C# can do some generative programming with it's generics, but for 
the most part it's always struck me as more specialized for 
container types and to do anything remotely outside of it's 
purpose takes a fair bit of cleverness. I'm sick of being clever 
in that aspect.

So here are some impressions good and bad:

+ Porting straight C# seems pretty straight forward. Even some of 
the .NET framework, like files and unicode, have fairly direct 
counterparts in D.

+ D code so far is pushing me towards more "flat" code (for a 
lack of a better way to phrase it) and so far that has helped 
tremendously when it comes to readability. C# kind is the 
opposite. With it's namespace -> class -> method coupled with 
lock, using, etc...you tend to do a lot of nesting. You are 
generally 3 '{' in before any true logic even begins. Then couple 
that with try/catch, IDisposable/using, locking, and then 
if/else, it can get quite chaotic very easily. So right away, I 
saw my C# code actually appear more readable when I translated it 
and I think it has to do with the flatness. I'm not sure if that 
opinion will hold when I delve into 'static if' a little more, 
but so far my uses of it haven't really dampened that opinion.
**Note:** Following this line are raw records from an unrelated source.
First-principles data

CaBiS2Br (C2/m), (010)-plane biaxial strain: +3%, cell clamped out of plane | r2SCAN | energy difference ΔE with respect to the unstrained lattice: 9.371 meV/atom | ⟨σ∥⟩ (tension positive): 1.618 GPa
CaMg2P2 (P-3m1), -3.6% uniaxial strain along [0001] | r2SCAN | energy difference ΔE with respect to the unstrained lattice: 8.727 meV/atom | uniaxial stress (tension positive): -3.554 GPa
Na2LiRhH6 (P-3m1), -0.8% (0001) biaxial strain | AM05 | energy difference ΔE with respect to the unstrained lattice: 0.420 meV/atom | ⟨σ∥⟩ (tension positive): -0.488 GPa
BeZnO2 (I-42d), (100)-plane biaxial strain: +1.5%, cell clamped out of plane | PET-OMAD-S+D3(BJ) (machine-learned potential) | energy difference ΔE with respect to the unstrained lattice: 4.650 meV/atom | ⟨σ∥⟩ (tension positive): 5.451 GPa
Pb6CdSTe6 (R3m), +0.75% (0001) biaxial strain | GFN1-xTB (tight binding) | energy difference ΔE with respect to the unstrained lattice: 0.708 meV/atom | ⟨σ∥⟩ (tension positive): 0.513 GPa
In2Al4P3Sb3 (P3m1), -1% biaxial strain in the (11-20) plane | BEEF-vdW | energy difference ΔE with respect to the unstrained lattice: 1.909 meV/atom | ⟨σ∥⟩ (tension positive): -1.130 GPa
ordered Hg0.5Mg0.5Se0.75Te0.25 (P-4m2), +0.8% (100) biaxial strain | LDA | energy difference ΔE with respect to the unstrained lattice: 0.803 meV/atom | ⟨σ∥⟩ (tension positive): 0.580 GPa
Ba5P4 (Cmce), +3% (001) biaxial strain | PBEsol | energy difference ΔE with respect to the unstrained lattice: 13.25 meV/atom | ⟨σ∥⟩ (tension positive): 2.169 GPa
pyrite-type magnesium dioxide, -1.5% (001) biaxial strain | PBEsol+D3(BJ) | energy difference ΔE with respect to the unstrained lattice: 4.060 meV/atom | ⟨σ∥⟩ (tension positive): -4.799 GPa
ordered Mg0.2Cd0.4Zn0.4O (R3m), -2% (10-10) biaxial strain | r²SCAN+rVV10 | energy difference ΔE with respect to the unstrained lattice: 5.501 meV/atom | ⟨σ∥⟩ (tension positive): -3.257 GPa
cubic BAs (F-43m), +1.12% shear strain between [110] and [001] | r2SCAN | energy difference ΔE with respect to the unstrained lattice: 0.845 meV/atom | shearing stress: 1.763 GPa
A15 Ta3Au, -0.5% (001) biaxial strain | EAM (force field) | energy difference ΔE with respect to the unstrained lattice: 0.919 meV/atom | ⟨σ∥⟩ (tension positive): -1.563 GPa
zinc-blende MgSe (F-43m), +1.2% biaxial strain in the (111) plane | PET-OMAD-S (machine-learned potential) | energy difference ΔE with respect to the unstrained lattice: 1.491 meV/atom | ⟨σ∥⟩ (tension positive): 0.754 GPa
CdCN2 (R-3m), -1.5% uniaxial strain along [11-20] | r²SCAN+rVV10 | energy difference ΔE with respect to the unstrained lattice: 0.790 meV/atom | uniaxial stress (tension positive): -1.298 GPa
Na2TaBiO6 (R3), -1.6% biaxial strain in the (0001) plane | PET-OMat-S (machine-learned potential) | energy difference ΔE with respect to the unstrained lattice: 4.036 meV/atom | ⟨σ∥⟩ (tension positive): -3.336 GPa
ordered In0.8Ga0.2P0.6Sb0.4 (R3m), +1.6% (11-20) biaxial strain | HSE06 | energy difference ΔE with respect to the unstrained lattice: 4.695 meV/atom | ⟨σ∥⟩ (tension positive): 1.778 GPa
CuZnAs (P63mc), +2.4% (11-20) biaxial strain | HSE12s | energy difference ΔE with respect to the unstrained lattice: 7.103 meV/atom | ⟨σ∥⟩ (tension positive): 2.410 GPa
Ba3SrTa2O9 (P-3m1), +1.2% (10-10) biaxial strain | PET-OMat-S (machine-learned potential) | energy difference ΔE with respect to the unstrained lattice: 2.229 meV/atom | ⟨σ∥⟩ (tension positive): 1.811 GPa
FrLiHgS2 (I-4m2), [110]–[001] shear strain: +2.25% | MS-B86bl | energy difference ΔE with respect to the unstrained lattice: 0.341 meV/atom | shearing stress: 0.207 GPa
HP-bismuth sesquioxide (P31c), +0.8% (0001) biaxial strain | PET-OMat-S (machine-learned potential) | energy difference ΔE with respect to the unstrained lattice: 0.534 meV/atom | ⟨σ∥⟩ (tension positive): 0.623 GPa
K3InI4 (I4/mmm), +3% uniaxial strain along [100], other dimensions held | LDA | energy difference ΔE with respect to the unstrained lattice: 4.298 meV/atom | uniaxial stress (tension positive): 1.081 GPa
BaMgS2O8 (R-3), +1.2% (10-10) biaxial strain | PBEsol | energy difference ΔE with respect to the unstrained lattice: 1.148 meV/atom | ⟨σ∥⟩ (tension positive): 1.194 GPa
ordered Mg0.25Cd0.25Zn0.5S (I-42m), uniaxial strain ε = -1.5% along [110] | r2SCAN | energy difference ΔE with respect to the unstrained lattice: 1.153 meV/atom | uniaxial stress (tension positive): -1.143 GPa
Mg2GeO4 (Fd-3m), +3% uniaxial strain along [001], other dimensions held | PET-OMAD-S (machine-learned potential) | energy difference ΔE with respect to the unstrained lattice: 7.469 meV/atom | uniaxial stress (tension positive): 7.516 GPa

+ Visual D. It might be that I had poor expectations of it, 
because I read D's tooling was poor on the internet (and nothing 
is ever wrong on the internet), however, the combination of 
Visual D and DMD actually exceeded my expectations. I've been 
quite happy with it. It was relatively easy to set up and worked 
as I would expect it to work. It lets me debug, add breakpoints, 
and does the basic syntax highlighting I would expect. It could 
have a few other features, but for a project that is not 
corporate backed, it was really above what I could have asked for.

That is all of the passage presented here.